▶ **PROBLEM DETAILS**
Please transcribe every record below exactly as it appears.

****************************************

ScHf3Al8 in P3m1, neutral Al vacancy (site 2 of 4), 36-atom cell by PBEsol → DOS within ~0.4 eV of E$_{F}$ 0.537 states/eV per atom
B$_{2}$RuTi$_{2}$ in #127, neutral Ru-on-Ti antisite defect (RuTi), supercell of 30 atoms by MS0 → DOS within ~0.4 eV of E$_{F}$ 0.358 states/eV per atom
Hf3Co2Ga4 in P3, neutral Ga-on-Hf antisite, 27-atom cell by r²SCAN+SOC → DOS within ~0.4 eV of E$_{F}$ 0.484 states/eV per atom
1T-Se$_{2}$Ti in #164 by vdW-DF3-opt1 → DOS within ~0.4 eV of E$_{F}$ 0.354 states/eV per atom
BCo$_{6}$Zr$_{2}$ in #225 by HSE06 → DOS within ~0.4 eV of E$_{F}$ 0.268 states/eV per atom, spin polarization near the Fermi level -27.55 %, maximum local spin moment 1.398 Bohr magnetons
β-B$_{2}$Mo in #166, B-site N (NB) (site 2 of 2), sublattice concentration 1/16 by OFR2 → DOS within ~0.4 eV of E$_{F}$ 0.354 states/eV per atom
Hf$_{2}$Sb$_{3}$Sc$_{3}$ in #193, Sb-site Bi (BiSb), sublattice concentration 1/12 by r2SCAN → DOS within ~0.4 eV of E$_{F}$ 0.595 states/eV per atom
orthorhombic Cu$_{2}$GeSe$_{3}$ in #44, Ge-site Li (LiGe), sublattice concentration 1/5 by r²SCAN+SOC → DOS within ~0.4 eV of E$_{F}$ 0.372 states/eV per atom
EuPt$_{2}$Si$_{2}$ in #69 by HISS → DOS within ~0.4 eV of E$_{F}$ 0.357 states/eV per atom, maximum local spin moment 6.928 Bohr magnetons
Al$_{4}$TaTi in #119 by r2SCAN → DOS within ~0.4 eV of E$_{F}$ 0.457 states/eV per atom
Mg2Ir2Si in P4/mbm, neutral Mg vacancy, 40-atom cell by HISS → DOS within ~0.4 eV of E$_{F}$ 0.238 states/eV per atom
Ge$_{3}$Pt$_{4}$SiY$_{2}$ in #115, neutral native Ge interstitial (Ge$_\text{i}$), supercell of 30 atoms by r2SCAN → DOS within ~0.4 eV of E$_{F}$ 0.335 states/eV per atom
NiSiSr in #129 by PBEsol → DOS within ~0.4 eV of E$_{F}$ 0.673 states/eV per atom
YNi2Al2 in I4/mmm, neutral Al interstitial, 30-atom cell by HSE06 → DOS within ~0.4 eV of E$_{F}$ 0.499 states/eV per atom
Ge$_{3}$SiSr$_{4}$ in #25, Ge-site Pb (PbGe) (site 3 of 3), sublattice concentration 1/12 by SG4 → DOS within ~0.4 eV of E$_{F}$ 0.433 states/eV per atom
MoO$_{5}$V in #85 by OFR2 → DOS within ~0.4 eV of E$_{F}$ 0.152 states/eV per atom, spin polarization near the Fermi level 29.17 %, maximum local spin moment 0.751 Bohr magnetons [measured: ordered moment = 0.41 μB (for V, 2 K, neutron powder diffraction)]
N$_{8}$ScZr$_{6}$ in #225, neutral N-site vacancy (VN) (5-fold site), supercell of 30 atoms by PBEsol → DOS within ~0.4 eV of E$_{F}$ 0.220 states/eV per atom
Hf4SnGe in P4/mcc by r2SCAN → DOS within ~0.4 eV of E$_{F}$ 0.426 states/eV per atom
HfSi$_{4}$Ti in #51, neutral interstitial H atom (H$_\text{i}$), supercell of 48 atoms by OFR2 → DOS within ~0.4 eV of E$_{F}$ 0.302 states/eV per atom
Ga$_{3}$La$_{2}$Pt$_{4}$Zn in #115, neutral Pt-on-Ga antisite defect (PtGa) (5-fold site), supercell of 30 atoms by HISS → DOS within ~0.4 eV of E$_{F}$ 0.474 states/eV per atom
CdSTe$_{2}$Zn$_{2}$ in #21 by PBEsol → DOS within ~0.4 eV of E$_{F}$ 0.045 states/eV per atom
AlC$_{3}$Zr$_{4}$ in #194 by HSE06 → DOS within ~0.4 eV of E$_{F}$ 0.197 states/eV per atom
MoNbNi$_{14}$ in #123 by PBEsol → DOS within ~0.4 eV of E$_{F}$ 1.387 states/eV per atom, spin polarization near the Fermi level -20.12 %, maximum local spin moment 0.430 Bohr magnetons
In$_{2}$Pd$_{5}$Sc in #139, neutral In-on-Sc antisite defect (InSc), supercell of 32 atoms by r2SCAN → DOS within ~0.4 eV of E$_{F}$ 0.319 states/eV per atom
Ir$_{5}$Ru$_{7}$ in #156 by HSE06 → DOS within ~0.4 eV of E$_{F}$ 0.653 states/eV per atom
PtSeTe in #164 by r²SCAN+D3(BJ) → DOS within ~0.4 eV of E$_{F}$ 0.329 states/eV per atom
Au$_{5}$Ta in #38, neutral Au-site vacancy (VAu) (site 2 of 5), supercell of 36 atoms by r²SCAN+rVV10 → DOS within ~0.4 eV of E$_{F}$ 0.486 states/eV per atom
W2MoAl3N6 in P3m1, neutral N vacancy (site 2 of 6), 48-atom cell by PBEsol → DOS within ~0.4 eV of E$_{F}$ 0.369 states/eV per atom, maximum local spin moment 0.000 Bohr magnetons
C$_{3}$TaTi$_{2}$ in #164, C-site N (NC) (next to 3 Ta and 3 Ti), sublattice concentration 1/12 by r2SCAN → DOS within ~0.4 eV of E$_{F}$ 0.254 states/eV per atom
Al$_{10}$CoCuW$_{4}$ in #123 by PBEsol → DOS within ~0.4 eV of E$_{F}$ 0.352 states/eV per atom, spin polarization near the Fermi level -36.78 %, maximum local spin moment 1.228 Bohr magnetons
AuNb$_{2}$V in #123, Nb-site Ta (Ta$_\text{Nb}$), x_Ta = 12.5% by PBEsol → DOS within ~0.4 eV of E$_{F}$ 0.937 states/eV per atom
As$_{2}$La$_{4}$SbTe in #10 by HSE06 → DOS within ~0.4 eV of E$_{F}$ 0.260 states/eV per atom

****************************************

▶ **ANSWER FOR THE TASK**
ScHf3Al8 in P3m1, neutral Al vacancy (site 2 of 4), 36-atom cell by PBEsol → DOS within ~0.4 eV of E$_{F}$ 0.537 states/eV per atom
B$_{2}$RuTi$_{2}$ in #127, neutral Ru-on-Ti antisite defect (RuTi), supercell of 30 atoms by MS0 → DOS within ~0.4 eV of E$_{F}$ 0.358 states/eV per atom
Hf3Co2Ga4 in P3, neutral Ga-on-Hf antisite, 27-atom cell by r²SCAN+SOC → DOS within ~0.4 eV of E$_{F}$ 0.484 states/eV per atom
1T-Se$_{2}$Ti in #164 by vdW-DF3-opt1 → DOS within ~0.4 eV of E$_{F}$ 0.354 states/eV per atom
BCo$_{6}$Zr$_{2}$ in #225 by HSE06 → DOS within ~0.4 eV of E$_{F}$ 0.268 states/eV per atom, spin polarization near the Fermi level -27.55 %, maximum local spin moment 1.398 Bohr magnetons
β-B$_{2}$Mo in #166, B-site N (NB) (site 2 of 2), sublattice concentration 1/16 by OFR2 → DOS within ~0.4 eV of E$_{F}$ 0.354 states/eV per atom
Hf$_{2}$Sb$_{3}$Sc$_{3}$ in #193, Sb-site Bi (BiSb), sublattice concentration 1/12 by r2SCAN → DOS within ~0.4 eV of E$_{F}$ 0.595 states/eV per atom
orthorhombic Cu$_{2}$GeSe$_{3}$ in #44, Ge-site Li (LiGe), sublattice concentration 1/5 by r²SCAN+SOC → DOS within ~0.4 eV of E$_{F}$ 0.372 states/eV per atom
EuPt$_{2}$Si$_{2}$ in #69 by HISS → DOS within ~0.4 eV of E$_{F}$ 0.357 states/eV per atom, maximum local spin moment 6.928 Bohr magnetons
Al$_{4}$TaTi in #119 by r2SCAN → DOS within ~0.4 eV of E$_{F}$ 0.457 states/eV per atom
Mg2Ir2Si in P4/mbm, neutral Mg vacancy, 40-atom cell by HISS → DOS within ~0.4 eV of E$_{F}$ 0.238 states/eV per atom
Ge$_{3}$Pt$_{4}$SiY$_{2}$ in #115, neutral native Ge interstitial (Ge$_\text{i}$), supercell of 30 atoms by r2SCAN → DOS within ~0.4 eV of E$_{F}$ 0.335 states/eV per atom
NiSiSr in #129 by PBEsol → DOS within ~0.4 eV of E$_{F}$ 0.673 states/eV per atom
YNi2Al2 in I4/mmm, neutral Al interstitial, 30-atom cell by HSE06 → DOS within ~0.4 eV of E$_{F}$ 0.499 states/eV per atom
Ge$_{3}$SiSr$_{4}$ in #25, Ge-site Pb (PbGe) (site 3 of 3), sublattice concentration 1/12 by SG4 → DOS within ~0.4 eV of E$_{F}$ 0.433 states/eV per atom
MoO$_{5}$V in #85 by OFR2 → DOS within ~0.4 eV of E$_{F}$ 0.152 states/eV per atom, spin polarization near the Fermi level 29.17 %, maximum local spin moment 0.751 Bohr magnetons [measured: ordered moment = 0.41 μB (for V, 2 K, neutron powder diffraction)]
N$_{8}$ScZr$_{6}$ in #225, neutral N-site vacancy (VN) (5-fold site), supercell of 30 atoms by PBEsol → DOS within ~0.4 eV of E$_{F}$ 0.220 states/eV per atom
Hf4SnGe in P4/mcc by r2SCAN → DOS within ~0.4 eV of E$_{F}$ 0.426 states/eV per atom
HfSi$_{4}$Ti in #51, neutral interstitial H atom (H$_\text{i}$), supercell of 48 atoms by OFR2 → DOS within ~0.4 eV of E$_{F}$ 0.302 states/eV per atom
Ga$_{3}$La$_{2}$Pt$_{4}$Zn in #115, neutral Pt-on-Ga antisite defect (PtGa) (5-fold site), supercell of 30 atoms by HISS → DOS within ~0.4 eV of E$_{F}$ 0.474 states/eV per atom
CdSTe$_{2}$Zn$_{2}$ in #21 by PBEsol → DOS within ~0.4 eV of E$_{F}$ 0.045 states/eV per atom
AlC$_{3}$Zr$_{4}$ in #194 by HSE06 → DOS within ~0.4 eV of E$_{F}$ 0.197 states/eV per atom
MoNbNi$_{14}$ in #123 by PBEsol → DOS within ~0.4 eV of E$_{F}$ 1.387 states/eV per atom, spin polarization near the Fermi level -20.12 %, maximum local spin moment 0.430 Bohr magnetons
In$_{2}$Pd$_{5}$Sc in #139, neutral In-on-Sc antisite defect (InSc), supercell of 32 atoms by r2SCAN → DOS within ~0.4 eV of E$_{F}$ 0.319 states/eV per atom
Ir$_{5}$Ru$_{7}$ in #156 by HSE06 → DOS within ~0.4 eV of E$_{F}$ 0.653 states/eV per atom
PtSeTe in #164 by r²SCAN+D3(BJ) → DOS within ~0.4 eV of E$_{F}$ 0.329 states/eV per atom
Au$_{5}$Ta in #38, neutral Au-site vacancy (VAu) (site 2 of 5), supercell of 36 atoms by r²SCAN+rVV10 → DOS within ~0.4 eV of E$_{F}$ 0.486 states/eV per atom
W2MoAl3N6 in P3m1, neutral N vacancy (site 2 of 6), 48-atom cell by PBEsol → DOS within ~0.4 eV of E$_{F}$ 0.369 states/eV per atom, maximum local spin moment 0.000 Bohr magnetons
C$_{3}$TaTi$_{2}$ in #164, C-site N (NC) (next to 3 Ta and 3 Ti), sublattice concentration 1/12 by r2SCAN → DOS within ~0.4 eV of E$_{F}$ 0.254 states/eV per atom
Al$_{10}$CoCuW$_{4}$ in #123 by PBEsol → DOS within ~0.4 eV of E$_{F}$ 0.352 states/eV per atom, spin polarization near the Fermi level -36.78 %, maximum local spin moment 1.228 Bohr magnetons
AuNb$_{2}$V in #123, Nb-site Ta (Ta$_\text{Nb}$), x_Ta = 12.5% by PBEsol → DOS within ~0.4 eV of E$_{F}$ 0.937 states/eV per atom
As$_{2}$La$_{4}$SbTe in #10 by HSE06 → DOS within ~0.4 eV of E$_{F}$ 0.260 states/eV per atom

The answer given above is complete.